Sunday, August 8, 2010

If I Were the Man You Wanted


There was absolutely no friggin' reason for me *not* to sleep-in this morning.

The past week has consisted of hockey Tuesday night, coaching soccer Wednesday and Thursday night, playing soccer for the first time in (grade thirteen = 19, grade eight therefore = 14, subtracted from 46 =) thirty-four years on Friday night in a 'Refs vs. Coaches' match.

All of that plus packing, packing and more friggin' packing. And, surprise-surprise, there is a whole lot o' books in this house! And not them new-fangled ipad electronic books; nope, it's the good ole-fashioned "Damn, is this box heavy" kind of books.

And Saturday was renting a guy with a truck so we could load and then unload a bunch of stuff (including, of course, *more books*) that were at my stepmother's place and take them up the new house.

So, sleeping-in this morning would have been lovely.

But it simply was not meant to be.

Instead I was awakened because my sleeping thoughts had drifted towards fate, chance, and the decisions we make.


Do we get to where we are because of some guiding hand? Do we get here by choosing Door Number Two when we could have (and perhaps *should have*) chosen Door Number Three Hundred and Fifty-Two? Is there a master plan or just a perpetual motion of lottery ticket draws with some tickets being winners, others being losers but another draw just a decision away.

If I had taken a writing course that had been offered to me when I was a teenager and made the trips from Kitchener to Toronto, would my life be vastly different from what it is now? And would that be better or worse or just different?

And had I taken that road, would I lose everything I have right now?

Or is this where I was supposed to be? Right now. In this moment. In this instant. This is exactly the right place.

Lyle Lovett wrote, "If I were the man you wanted, I would not be the man that I am."



"Home is where I want to be. But I guess I'm already there" sang David Byrne and the Talking Heads.

Alice gave Smoky her childhood and in exchange she lost the certainty that there was a guiding hand in her life and that she had been fated to meet the man she loved. And while that realization made everything more fragile, it also made everything much more precious because she now realized that there was no master plan and she had to enjoy every moment she had. (That's me paraphrasing John Crowley's book "Little, Big".)

And if Schrödinger had ever opened the damn lid, would the cat be alive, dead or would it have got tired of waiting and decided to find its own way out?

Yes, yes: the last four occurred to me as I was writing this. And trying to make some sense of it all.

But the rest woke me up.

I wanted to sleep-in. I probably *needed* to sleep in. Zed is still asleep. My lovely wife is still asleep. I'm doing my best to quietly tip-toe around the house and not wake them. The day is going to be more packing.


And packing is like having a root canal: it must get done, it's very painful, and after it's finished there's still more pain, but in time it fades and everything turns out okay.
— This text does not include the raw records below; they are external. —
Estimates, from a fitted model

Columns: ML-estimated a-axis length [Å]; ML-estimated thermal conductivity k [W/(m K)]; ML-estimated maximum zone-centre phonon frequency [cm⁻¹]
CoO0.8F0.2BiSe2 (P4/nmm) = 4.14 1.1 481
SrCr3 (R-3m) = 5.61 5.2 297
RhNi<sub>8</sub>Nb<sub>4</sub> (P6<sub>3</sub>/mmc, No. 194) = 4.32 19 284
YTm<sub>3</sub>H<sub>11.7</sub>F<sub>0.3</sub> (Fm-3c, No. 226) = 7.2 3.4 1622
TbN<sub>12</sub> (Fm-3m, No. 225) = 10.1 2.6 2494
Au<sub>13</sub>Eu (Fm-3c, No. 226) = 9.0 65 164
Eu0.97Sr0.03O (Fm-3m) = 5.51 2.5 235
CoKLi<sub>2</sub>F<sub>6</sub> (R-3m, No. 166) = 6.12 2.1 614
Ir<sub>2</sub>Br (P4/mmm, No. 123) = 3.55 16 270
K3SeH (Pm-3m) = 5.14 1.7 709
Eu<sub>0.87</sub>Ba<sub>0.13</sub>O (Fm-3m, No. 225) = 5.89 1.8 287
Ba<sub>3</sub>PdClO<sub>6</sub>F (P6<sub>3</sub>/mmc, No. 194) = 7.1 1.3 897
ordered Ba<sub>0.5</sub>Sr<sub>0.5</sub>Tm<sub>2</sub> (P6/mmm, No. 191) = 6.8 5.6 128
CdEuPF (P4/nmm, No. 129) = 4.11 2.3 300
Fe1.012Si1.8Rh0.2 (P4/mmm) = 4.27 13 449
CuH<sub>1.56</sub>F<sub>0.44</sub> (P4<sub>2</sub>/mnm, No. 136) = 5.01 4.0 1810
Cr6In2Te6 (P63/m) = 10.2 1.3 260
Sn<sub>2</sub>ZnMgAs<sub>4</sub> (I-4, No. 82) = 5.93 3.8 304
La4ZnMg (F-43m) = 9.8 4.4 164
RuLiBa<sub>2</sub>O<sub>6</sub> (Fm-3m, No. 225) = 7.9 1.8 727
Ru<sub>2</sub>RbO<sub>6</sub> (Fd-3m, No. 227) = 10.7 3.3 725
Sr<sub>2</sub>Co<sub>3</sub>P<sub>2</sub>O<sub>2</sub> (I4/mmm, No. 139) = 3.90 9 526
BaKZr2F11 (I4/m, #87) = 9.1 1.2 613
PbV<sub>2</sub>Yb (I4/mmm, No. 139) = 4.74 4.9 255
A fitted model's guesses (not calculations)

When P63/mmc WB2(0001) on I4/mcm CuAl2(110) is calculated with ML-r2SCAN+rVV10, the contact potential Vc is 0.4 eV.
When triclinic Ti3MoN5 (P-1, No. 2) is calculated with ML-r2SCAN, the max. plasma freq. is 3.3 eV.
When CsFeH4 (Fdd2) is calculated with ML-r2SCAN, the energy offset of the second conduction band from the first is 0.3 eV.
When orthorhombic CsNH2SeO3 (Pnma, No. 62) is calculated with ML-r2SCAN + SOC, the energy separation of the spin-split valence bands is 0.0 meV.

Estimates, from a fitted model

For each compound: ML-estimated band gap [electronvolts]; ML-estimated Debye temperature [kelvin]
Cs₂AgYBr₀.₉₅I₅.₀₅ | 3.5 116
VSe0.3O1.7 | 0.65 411
Li₅CdSiSbS₇ | 2.8 291
Rb2TbWI9 | 1.4 98.3
KNbSO6 | 3.6 348
BaCu₀.₈Mg₀.₂SeF | 2.7 266
Ba1.88Ta13.8Nb1.2O32 | 0.28 391
gadolinium scandium selenide (Gd₀.₁₉Sc₁.₈₁Se₃) | 1.3 286
Al₂Ag₂GeS₆ (Cc) | 2.9 268
CsIn5S7.92Te0.08 | 2.2 214
KSmSe2 | 3.0 230
cadmium mercury selenide (Cd₀.₉₈Hg₀.₀₂Se) | 1.6 180
La₂V₁.₇Ta₀.₃IO₉ | 3.4 329
SrAg₂SiSe₄ | 1.6 183
Sb3GaS6 | 1.8 219
sodium samarium lanthanum sulfide (NaSm₀.₈La₀.₂S₂) | 3.3 288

Surrogate-model predictions for real and hypothetical materials (not simulated directly).

Crystal  Symmetry  System  Theory  Remark  Result
ErMn₄B  #8  -  ML-DFT-r2SCAN  -  intrinsic resistivity at 300 K 116 uOhm cm
ZrRu₂O₅  #14  -  ML-DFT-r2SCAN  -  estimated energy band gap 0.00 eV
Ca₂YTm₃  #164  -  ML-DFT-r2SCAN  -  rigidity modulus 20.5 GPa
TiIr₃(100)/Cu₂SiSe₃(010) contact  -  -  ML-r²SCAN+rVV10 with HSE06 band edges  this method failed a lab check  electron barrier height 0.53 eV
Zr₄NSe₅  #12  -  ML-DFT-r2SCAN  -  intrinsic resistivity at 300 K 126 uOhm cm
BeZnSn₂As₄  #82  point defect Al_Zn  ML-r²SCAN with HSE06 band edges  further charges may be stable  ε(0/+) − Ev 1.11 eV
AlAs₁₋ₓSbₓ (x = 0.3125)/InₓAl₁₋ₓP (x = 0.25) heterojunction grown on AlAs(001)  -  -  ML-HSE06+SOC  this method failed a lab check  conduction band offset Ec(In₀.₂₅Al₀.₇₅P) − Ec(AlAs₀.₆₈₇₅Sb₀.₃₁₂₅) -0.16 eV
TbMn₂Ge₂  #139  -  ML-DFT-r2SCAN  4f levels left out  estimated energy band gap 0.00 eV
Predictions of a model fitted to DFT for known or invented materials

Task: estimate the ML-r2SCAN with HSE06 band edges result for the VP/AlGaN2(000-1) metal-semiconductor junction (remark: this method failed a lab check).
Answer: barrier height Φ_Bn 1.27 eV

Estimates, from a fitted model

# ML-estimated modulus of compression [gigapascals]; ML-estimated linear thermal expansion coefficient [ppm/°C]; ML-estimated enthalpy of formation [eV/atom]
Er2Ni3Al6 110, 12, -0.63
Co0.1675Ir0.5025Se2 90, 11, -0.38
K4Si24 (Cmcm, no. 63) 80, 9, -0.07
LaO2 150, 13, -3.3
SrMnF9 27, 21, -2.4
TiC0.9016N0.0784 240, 8, -1.0
B3Au4 150, 12, 0.19
Na2Se5 18, 30, -0.54
FeSe12 18, 26, -0.04
MgGeAs2 63, 5.2, -0.34
CeTa2 90, 5.5, -0.03
CrTeCl 24, 18, -0.8
Zn0.96Ni0.04O 140, 4.8, -1.8
CeSc2O6 180, 9, -3.6
CeGeO4 (I41/amd, no. 141) 170, 5.2, -2.8
VNiGa 160, 12, -0.32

ML-r2SCAN gives amorphous Si56Te28S16 (remark: a learned potential made the glass) a zero-frequency dielectric constant of 10.7. ML-r2SCAN gives 79.5SiO$_2$–8.4B$_2$O$_3$–6La$_2$O$_3$–6Y$_2$O$_3$ glass (mol%) (remark: a learned potential made the glass) a zero-frequency dielectric constant of 6.59. ML-r2SCAN predicts that Ge$_{62}$Si$_7$Se$_{31}$ glass (remark: a learned potential made the glass) has a zero-frequency dielectric constant of 19.6. ML-r2SCAN predicts that amorphous In32Sn10Se58 (remark: a learned potential made the glass) has a zero-frequency dielectric constant of 21.6.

But this is the thing, and maybe if I had thought of all this I could have eased myself back to sleep: I'm not a piece of fluff in the wind being blown from place to place. I have roots that are strong and are being transplanted by choice. I'm Popeye with his sweet potatoes because I yam what I yam. And it's all fragile and delicate and precious but not to be feared. There's no grand scheme, but things do have a tendency to work out. It is a royal pain in the ass not knowing when the good times are going to start.

But perhaps worse is not realizing that the good times might be Right Now.